While there are certainly things I wish I’d done differently in my relationship with my mom, I feel lucky that the list is relatively short. We have come a long way – and I don’t think we would have grown to where we are now if I hadn’t learned from my mistakes over the years.
As a kid, I have many memories coming home from school, grabbing a snack and immediately running down to our basement – also known as “the cave.” I spent most of my free time down there watching television, playing on the computer or curling myself up on the couch for an afternoon nap. Over time, “the cave” became my retreat, the place I came to get away from any tension in the house. Ultimately, I think isolating myself became a bad habit, one that I still sink into today whenever I’m angry, hurt or upset. Even to this day, I will naturally hibernate in my room when I want space from my family. I know this kind of behavior upsets my mom: she ends up feeling shut out, rejected and unloved. It’s something I’m constantly trying to do differently when I come home; I want to continue to be better at maximizing my face-time with my mom and the rest of my family.

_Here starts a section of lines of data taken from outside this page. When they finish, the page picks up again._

Calculated properties

crystal	symmetry	system	expt.	method	remark	result
As2Li4O7	C2/m	-	-	PBE	-	enthalpy of formation -1.77 eV atom⁻¹
BaMo6Se2S6	R-3	-	-	PBE	-	net magnetization 0.00 μB per atom
NiP4Si3	P-43m	-	-	PBE	-	enthalpy of formation -0.25 eV atom⁻¹
CsBaF3	R3c	element: F, temperature: 600, vacancies: 2	-	PET-MAD, by classical dynamics	-	Arrhenius barrier E_act for F diffusion at a vacancy fraction of 2% on F sites, by MD with a universal ML force field 0.30 eV
BaNi2O8V2	R-3	-	-	r²SCAN+rVV10	-	calculated density 5.03 g/cm³; cohesive energy E_c 5.86 eV atom⁻¹
LiMnO4V	Cmcm	-	-	r²SCAN+U	-	largest site-resolved magnetic moment 4.19 μB; net magnetization 0.00 T; magnetic energy difference ΔE = E_other − E_FM (lowest-energy other order) -9 meV per magnetic atom
BrEuF4Y	I4/mmm	-	-	r2SCAN	-	cell volume per atom 18.6 Å³ per atom
chalcopyrite N2SiZn	-	-	-	PBE	-	net magnetization 0.00 μB per atom
Pt2CuZn	R-3m	no spin	-	r2SCAN	-	cell volume per atom 13.7 Å³ per atom
Cl6CsKSr2	Immm	-	-	r2SCAN	-	net magnetization 0.00 μB per atom
MgO4S	I-4	-	MgO4S (phase not stated): density = 2.96 g/cm³	HSE06	-	calculated minimum direct energy gap 7.38 eV; calculated density 1.88 g/cm³; formation energy with respect to competing phases 13 meV atom⁻¹
LuNiSn	Pnma	-	-	r2SCAN	-	calculated density 10.16 g/cm³; formation energy with respect to competing phases -59 meV atom⁻¹; cohesive energy E_c 4.74 eV atom⁻¹; DOS at the Fermi level 0.45 per eV per atom
BaCl5Gd	C2/c	-	-	r²SCAN+rVV10	the magnetic order is undecided	largest site-resolved magnetic moment 6.96 μB; net magnetization 0.46 T; magnetic energy difference ΔE = E_other − E_FM (lowest-energy other order) 0.0 meV per magnetic atom
L10 CrPt	P4/mmm	-	-	PBE	-	calculated density 14.01 g/cm³; cohesive energy E_c 4.90 eV atom⁻¹
ClF4K2La	P4/mmm	-	-	DD-r²SCANH with spin-orbit coupling	-	calculated VBM–CBM gap 9.23 eV
CaB8O7N4	C2	-	-	the learned potential PET-MAD, at its own relaxed structure and not DFT's	-	MLFF-relaxed volume 9.98 Å³ per atom; formation energy E_f from a purely MLIP-based relaxation -2.189 eV atom⁻¹; energy relative to competing phases after MLIP-only relaxation 53 meV atom⁻¹
ordered Ga0.5Al0.5P	P3m1	-	-	r²SCANh	-	cell volume per atom 20.4 Å³ per atom
MnNaO2	Pnma	-	-	r²SCAN+U+rVV10	-	enthalpy of formation -2.00 eV atom⁻¹
CuMn(TeO3)2	P21/c	-	-	r2SCAN	-	cell volume per atom 12.6 Å³ per atom
F6NbRb	R-3	-	-	r²SCAN0	-	calculated VBM–CBM gap 9.03 eV
NaTc2Te2I	Imm2	-	-	r²SCAN+rVV10	-	cell volume per atom 34.7 Å³ per atom
AlLiS2	R-3m	-	-	r²SCAN+rVV10	-	enthalpy of formation -1.42 eV atom⁻¹
BH4Na	P6_3mc	-	-	PBE	-	cell volume per atom 9.5 Å³ per atom
CaF6Ge2	Pnnm	-	-	PBE	-	calculated density 2.21 g/cm³; formation energy with respect to competing phases -27 meV atom⁻¹; cohesive energy E_c 4.54 eV atom⁻¹
Na3BP2	C2/c	-	-	DD-RSH-CAM	-	calculated VBM–CBM gap 2.72 eV
Bi2CoFeO6	P21/c	-	-	r²SCAN+U	-	enthalpy of formation -1.36 eV atom⁻¹
Ca2IrMnO6	P2_1/c	-	-	r2SCAN	-	largest site-resolved magnetic moment 2.64 μB; net magnetization 0.21 T; modulus of the electron spin polarization P(E_F) 100 %; magnetic energy difference ΔE = E_other − E_FM (lowest-energy other order) 25 meV per magnetic atom
BaO6PbSeSi	P1	-	-	r2SCAN	-	calculated VBM–CBM gap 3.91 eV
AsMgRb	P4/nmm	-	-	r2SCAN	-	enthalpy of formation -0.83 eV atom⁻¹
Na7Li5O6	C2	-	-	r2SCAN	-	cell volume per atom 11.6 Å³ per atom
Be3O4Zn	Pmn2_1	-	-	r2SCAN	-	calculated density 4.10 g/cm³; formation energy with respect to competing phases 47 meV atom⁻¹; cohesive energy E_c 5.62 eV atom⁻¹
AgO4Re	C2/m	-	AgO4Re (I41/a): volume = 14.18 Å³/atom (297 K, diffraction)	r2SCAN	-	cell volume per atom 15.6 Å³ per atom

But when I think of one event I absolutely would have done differently, it’s a distinct car ride home from a yoga retreat with my mom. I was in my early 20s and I had been reflecting on my childhood for the first time, struggling to digest life events thus far. And I was angry. During our car ride, I blamed my mom for working so hard when I was a kid and for pushing me to participate in our ‘blended family’. In reading my mom’s section, it’s clear my hurtful words that day have stuck with her despite the years that have passed. I now completely empathize with the challenges my mom faced during those years as a single mother. She faced some impossible tradeoffs and I know that there was no “right answer.” I just wish I didn’t compound her guilt through my harsh words during those tough years.
While I wish I could have done these things differently, I don’t regret them. At the end of the day, they have shaped who I am and helped me build a stronger, more open relationship with my mom.
None of us are perfect. And it’s all too easy to look back and think of all the things we could have done better. It’s even easier to beat ourselves up and dwell on our regrets. As women, I think we are particularly prone to catching ourselves in this negative thought process. As mothers and daughters, I challenge us all to use these moments as opportunities to grow in the future rather than live in the past.